Question

A glass capillary tube of internal radius \[r = 0.25\,{\text{mm}}\] is immersed in the water. The top end of the tube projects by \[2\,{\text{cm}}\] above the surface of the water. At what angle does the liquid meet the tube? Surface tension of water= \[{\text{0}}{\text{.07}}\,{\text{N}} \cdot {\text{m}}\] and its contact angle is 0.
A. \[{\sin ^{ - 1}}\left( {0.5} \right)\]
B. \[{\cos ^{ - 1}}\left( {0.5} \right)\]
C. \[{\cos ^{ - 1}}5/14\]
D. \[{\sin ^{ - 1}}5/14\]

Answer 1

Hint:Use Jurin’s law for the height of the liquid column to determine the angle at which the liquid meets the tube. This expression gives the relation between the angle of contact, surface tension of the liquid, density of the liquid, acceleration due to gravity and the radius of the capillary tube.

Formula used:
The equation for Jurin’s law for the height of the liquid column is
\[h = \dfrac{{2T\cos \theta }}{{\rho gr}}\]
Here, \[h\] is the height of the liquid column, \[T\] is the surface tension, \[\theta \] is the angle of contact, \[\rho \] is the density of the liquid, \[g\] is the acceleration due to gravity and \[r\] is the internal radius of the capillary tube.

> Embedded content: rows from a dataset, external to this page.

Relaxed surfaces of Bi12SnO20 (I23)

Miller indices refer to the conventional cell with roughly a = 10.2 Å. A slab's termination, or an adsorbate's site, needn't be the most stable one. Unless it was free, the lattice is the bulk crystal's, which may come from another functional.

A (111) slab (36 Bi, 60 O and 3 Sn atoms), relaxed in r2SCAN with the first 33 atoms held:
99
Lattice="14.5095 0 0 7.2547 12.5656 0 0 0 22.4985" pbc="T T F"
O 7.281 4.213 6.066
O 16.003 4.3 6.093
O 10.201 9.152 6.118
O 17.322 11.718 6.128
Bi 13.372 3.508 6.224
Bi 19.292 9.835 6.248
Bi 10.863 11.827 6.233
O 1.641 0.97 6.395
O 12.859 0.958 6.402
O 7.275 10.677 6.394
O 13.523 5.648 6.58
O 14.499 8.385 6.627
O 17.359 8.902 6.579
O 12.624 10.599 6.584
Sn 14.508 0.012 6.874
Bi 6.391 2.325 6.898
Bi 9.385 4.377 6.932
Bi 6.069 5.896 6.913
Bi 15.393 6.35 7.01
Bi 12.294 8.63 7.01
Bi 15.821 10.172 7.018
Bi 10.866 0.419 7.512
O 4.574 0.587 7.499
Bi 2.174 2.966 7.477
O 11.713 3.68 7.477
O 5.099 3.897 7.524
Bi 8.711 9.232 7.501
O 8.639 2.487 7.566
O 8.061 6.244 7.616
O 5.448 8.365 7.555
O 14.541 3.08 8.002
O 9.893 11.043 8.022
O 19.113 11.073 8.028
Bi 18.21 7.74 8.84
Bi 12.202 5.524 8.908
Bi 13.222 11.873 8.901
O 7.261 12.472 8.874
O 5.353 6.135 8.991
O 14.477 6.525 9.044
O 6.562 1.61 9.054
O 9.818 4.807 9.085
O 17.18 4.764 9.058
O 9.96 7.956 9.129
O 12.932 9.176 9.091
O 16.016 9.54 9.061
O 9.18 0.074 9.253
Bi 20.515 10.643 9.713
Bi 8.495 2.117 9.768
Bi 4.745 4.227 9.755
Bi 8.489 6.276 9.791
Bi 9.589 12.408 9.751
Bi 13.426 2.212 9.853
Sn 14.636 8.337 9.878
O 19.037 8.929 10.325
O 11.701 11.952 10.324
O 12.938 4.236 10.357
O 7.043 4.355 10.367
O 15.326 2.342 10.72
O 8.937 10.649 10.717
O 19.327 12.01 10.73
O 11.862 6.756 10.843
O 16.43 7.522 10.77
Bi 10.942 8.728 10.842
O 14.416 11.538 10.871
Bi 16.196 5.142 10.998
Bi 16.616 11.319 10.955
O 3.94 5.648 11.374
O 14.059 8.521 11.766
Bi 4.805 1.391 11.9
Bi 5.747 7.72 11.854
O 9.259 7.867 11.996
O 9.935 0.516 12.089
O 12.715 2.035 12.157
O 7.825 2.304 12.197
O 6.467 9.773 12.245
O 2.787 0.656 12.323
Bi 10.768 3.41 12.307
O 2.658 3.573 12.35
Sn 7.113 4.203 12.38
O 8.97 4.988 12.434
O 7.286 12.45 12.508
Bi 13.046 6.51 12.583
Bi 12.329 0.082 12.717
Bi 1.207 1.976 12.748
Bi 8.294 10.613 12.713
Bi 13.621 10.831 12.727
Bi 16.638 8.118 12.832
O 5.363 3.319 12.969
O 6.244 5.818 13.179
O 16.325 6.136 13.219
O 18.718 7.845 13.2
O 15.589 11.177 13.234
O 5.797 0.275 13.287
O 11.456 5.142 13.346
Bi 4.015 5.045 13.444
O 11.675 7.812 13.419
Bi 9.828 6.657 13.643
Bi 8.631 1.021 13.7
O 10.218 2.442 14.044

A (111) slab with NH3 added as an adsorbate (36 Bi, 3 H, 1 N, 60 O and 3 Sn atoms), relaxed in r2SCAN with the first 33 atoms held:
103
Lattice="14.5095 0 0 7.2547 12.5656 0 0 0 22.4985" pbc="T T F"
O 10.038 2.504 6.066
O 7.02 6.191 6.229
O 5.493 3.238 6.275
Bi 8.516 1.029 6.413
Bi 3.78 5.129 6.42
Bi 9.653 6.64 6.437
O 16.36 6.274 6.48
O 11.631 7.778 6.475
O 15.592 11.135 6.547
O 5.844 0.187 6.6
O 11.349 5.064 6.739
O 4.382 7.382 6.706
Sn 6.999 4.339 7.11
Bi 13.71 10.786 7.187
Bi 1.14 1.962 7.339
Bi 12.931 6.436 7.272
Bi 16.873 8.058 7.337
Bi 8.348 10.635 7.338
Bi 12.276 0.067 7.369
O 2.844 0.837 7.583
O 6.493 9.836 7.63
O 7.317 12.562 7.612
Bi 4.951 1.6 7.769
O 12.648 2.03 7.838
Bi 10.737 3.354 7.829
O 2.765 3.9 7.846
O 8.811 5.007 7.844
Bi 6.129 7.522 7.818
O 7.515 2.463 7.891
O 9.191 8.095 7.929
O 9.854 0.503 7.984
O 5.465 5.211 8.174
O 14.548 8.306 8.215
O 11.972 6.841 9.125
O 17.143 6.93 9.118
Bi 16.637 11.188 9.118
O 14.492 11.506 9.055
Bi 10.894 8.743 9.205
O 15.345 2.439 9.337
Bi 15.98 5.077 9.252
O 8.988 10.685 9.31
O 19.313 11.99 9.33
O 11.735 12.01 9.557
O 12.895 4.215 9.678
O 19.098 8.968 9.698
Bi 8.347 2.364 10.128
Bi 13.435 2.182 10.202
Sn 14.492 8.309 10.168
Bi 20.564 10.542 10.181
Bi 9.682 12.474 10.226
Bi 4.942 4.184 10.251
O 7.266 4.162 10.253
Bi 8.412 6.099 10.272
O 15.996 9.4 10.793
O 6.558 1.561 10.948
O 2.707 4.639 10.877
O 9.928 4.793 10.926
O 9.934 7.937 10.882
O 12.835 9.077 10.942
O 14.745 6.529 11.006
O 7.313 12.558 10.989
Bi 12.091 5.445 11.141
O 5.393 6.079 11.076
Bi 13.155 11.954 11.059
O 16.548 12.08 11.053
Bi 18.285 7.785 11.189
O 9.799 11.057 11.907
O 14.588 2.97 11.968
O 19.419 11.204 11.991
Bi 11.025 0.499 12.252
O 4.451 0.502 12.358
O 8.656 2.532 12.37
O 8.035 6.106 12.434
Bi 2.181 2.899 12.535
O 11.841 3.66 12.488
O 5.257 3.783 12.492
O 5.54 8.37 12.546
Bi 8.723 9.225 12.464
Bi 15.934 10.529 12.761
Sn 14.492 0.018 12.964
Bi 6.549 2.246 13.141
Bi 15.421 6.475 13.095
Bi 12.429 8.61 13.062
O 17.526 9.238 13.063
Bi 9.43 4.291 13.235
Bi 6.098 5.759 13.19
O 13.562 5.651 13.44
O 14.565 8.446 13.354
O 12.627 10.64 13.366
O 1.617 0.937 13.541
O 12.898 0.997 13.545
O 7.271 10.709 13.563
Bi 19.463 9.975 13.746
Bi 10.781 11.715 13.739
Bi 13.544 3.491 13.797
O 17.371 12.057 13.776
O 15.902 4.167 13.93
O 10.18 9.332 13.877
O 7.354 4.086 14.092
H 9.821 1.342 14.801
N 9.911 2.306 15.146
H 10.775 2.324 15.678
H 9.158 2.461 15.809

A (111) slab with NH3 added as an adsorbate (36 Bi, 3 H, 1 N, 60 O and 3 Sn atoms), relaxed in r2SCAN with the first 33 atoms held:
103
Lattice="14.5095 0 0 7.2547 12.5656 0 0 0 22.4985" pbc="T T F"
O 10.038 2.504 6.066
O 7.02 6.191 6.229
O 5.493 3.238 6.275
Bi 8.516 1.029 6.413
Bi 3.78 5.129 6.42
Bi 9.653 6.64 6.437
O 16.36 6.274 6.48
O 11.631 7.778 6.475
O 15.592 11.135 6.547
O 5.844 0.187 6.6
O 11.349 5.064 6.739
O 4.382 7.382 6.706
Sn 6.999 4.339 7.11
Bi 13.71 10.786 7.187
Bi 1.14 1.962 7.339
Bi 12.931 6.436 7.272
Bi 16.873 8.058 7.337
Bi 8.348 10.635 7.338
Bi 12.276 0.067 7.369
O 2.844 0.837 7.583
O 6.493 9.836 7.63
O 7.317 12.562 7.612
Bi 4.951 1.6 7.769
O 12.648 2.03 7.838
Bi 10.737 3.354 7.829
O 2.765 3.9 7.846
O 8.811 5.007 7.844
Bi 6.129 7.522 7.818
O 7.515 2.463 7.891
O 9.191 8.095 7.929
O 9.854 0.503 7.984
O 5.465 5.211 8.174
O 14.548 8.306 8.215
O 12.002 6.848 9.14
O 17.135 6.904 9.105
O 14.46 11.516 9.066
Bi 15.954 5.068 9.23
Bi 10.899 8.74 9.226
Bi 16.632 11.286 9.189
O 15.331 2.417 9.342
O 8.997 10.678 9.314
O 19.298 11.97 9.317
O 19.086 8.901 9.61
O 11.74 12.065 9.606
O 12.907 4.193 9.7
Bi 13.416 2.147 10.21
Bi 8.371 2.327 10.184
Bi 4.973 4.161 10.219
Bi 8.383 6.128 10.221
Sn 14.444 8.349 10.166
Bi 20.506 10.495 10.199
Bi 9.657 12.462 10.228
O 7.228 4.175 10.295
O 17.159 4.643 10.882
O 9.903 7.911 10.865
O 12.832 9.184 10.917
O 15.93 9.428 10.936
O 16.444 12.464 10.911
O 6.547 1.575 10.971
O 9.875 4.831 10.967
O 5.344 6.085 11.035
O 14.685 6.554 10.986
O 7.301 12.51 10.997
Bi 18.273 7.729 11.125
Bi 13.201 11.909 11.052
Bi 12.131 5.439 11.164
O 9.85 11.06 11.936
O 19.231 11.113 11.909
O 14.587 2.923 11.969
Bi 10.886 0.408 12.361
O 8.643 2.565 12.43
O 7.97 6.156 12.408
O 4.555 0.547 12.481
Bi 2.199 2.916 12.481
O 11.83 3.632 12.47
O 5.176 3.797 12.488
O 5.441 8.411 12.455
Bi 8.678 9.26 12.473
Sn 0.009 0.006 12.972
Bi 15.75 10.176 13.001
Bi 6.478 2.247 13.128
Bi 9.304 4.442 13.141
Bi 15.422 6.386 13.063
Bi 6.009 5.777 13.171
Bi 12.294 8.56 13.151
O 13.55 5.595 13.395
O 17.371 8.943 13.351
O 12.59 10.584 13.436
O 1.667 0.908 13.52
O 12.918 0.98 13.521
O 14.503 8.37 13.487
O 7.261 10.699 13.554
Bi 19.262 9.961 13.739
Bi 13.494 3.406 13.769
O 17.438 11.695 13.793
Bi 10.792 11.78 13.754
O 15.94 4.183 13.889
O 10.107 9.23 13.927
O 7.284 4.175 14.042
N 12.209 8.486 15.696
H 11.219 8.685 15.813
H 12.753 9.28 16.008
H 12.473 7.676 16.243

Complete step by step answer:
Rewrite the equation for the Jurin’s law.
\[h = \dfrac{{2T\cos \theta }}{{\rho gr}}\]
Rearrange the above equation for angle of contact of the water with the glass of the capillary tube.
\[\theta = {\cos ^{ - 1}}\left( {\dfrac{{h\rho gr}}{{2T}}} \right)\]
The density of the water is \[1000\,{\text{kg/}}{{\text{m}}^3}\].
\[\rho = 1000\,{\text{kg/}}{{\text{m}}^3}\]
The rough value of acceleration due to gravity is \[10\,{\text{m/}}{{\text{s}}^{\text{2}}}\] .
\[g = 10\,{\text{m/}}{{\text{s}}^{\text{2}}}\]
Substitute \[2\,{\text{cm}}\] for \[h\], \[1000\,{\text{kg/}}{{\text{m}}^3}\] for \[\rho \], \[10\,{\text{m/}}{{\text{s}}^{\text{2}}}\] for \[g\], \[0.25\,{\text{mm}}\] for \[r\] and \[0.07\,{\text{N}} \cdot {\text{m}}\] for \[T\] in the above equation.
\[\theta = {\cos ^{ - 1}}\left( {\dfrac{{\left( {2\,{\text{cm}}} \right)\left( {1000\,{\text{kg/}}{{\text{m}}^3}} \right)\left( {10\,{\text{m/}}{{\text{s}}^{\text{2}}}} \right)\left( {0.25\,{\text{mm}}} \right)}}{{2\left( {0.07\,{\text{N}} \cdot {\text{m}}} \right)}}} \right)\]
\[ \Rightarrow \theta = {\cos ^{ - 1}}\left( {\dfrac{{\left( {2 \times {{10}^{ - 2}}\,{\text{m}}} \right)\left( {1000\,{\text{kg/}}{{\text{m}}^3}} \right)\left( {10\,{\text{m/}}{{\text{s}}^{\text{2}}}} \right)\left( {0.25 \times {{10}^{ - 3}}\,{\text{m}}} \right)}}{{2\left( {0.07\,{\text{N}} \cdot {\text{m}}} \right)}}} \right)\]
\[ \Rightarrow \theta = {\cos ^{ - 1}}\left( {\dfrac{{0.5}}{{0.14}}} \right)\]
\[ \Rightarrow \theta = {\cos ^{ - 1}}\left( {\dfrac{5}{{14}}} \right)\]
Therefore, the liquid meets the tube at an angle of \[{\cos ^{ - 1}}\left( {\dfrac{5}{{14}}} \right)\].
Hence, the correct option is C.

Note: The actual values of the density of the liquid and the acceleration due to gravity are \[997\,{\text{kg/}}{{\text{m}}^3}\] and \[9.8\,{\text{m/}}{{\text{s}}^{\text{2}}}\] respectively. For the sake of calculation, these values are rounded to \[1000\,{\text{kg/}}{{\text{m}}^3}\] and \[10\,{\text{m/}}{{\text{s}}^{\text{2}}}\] respectively.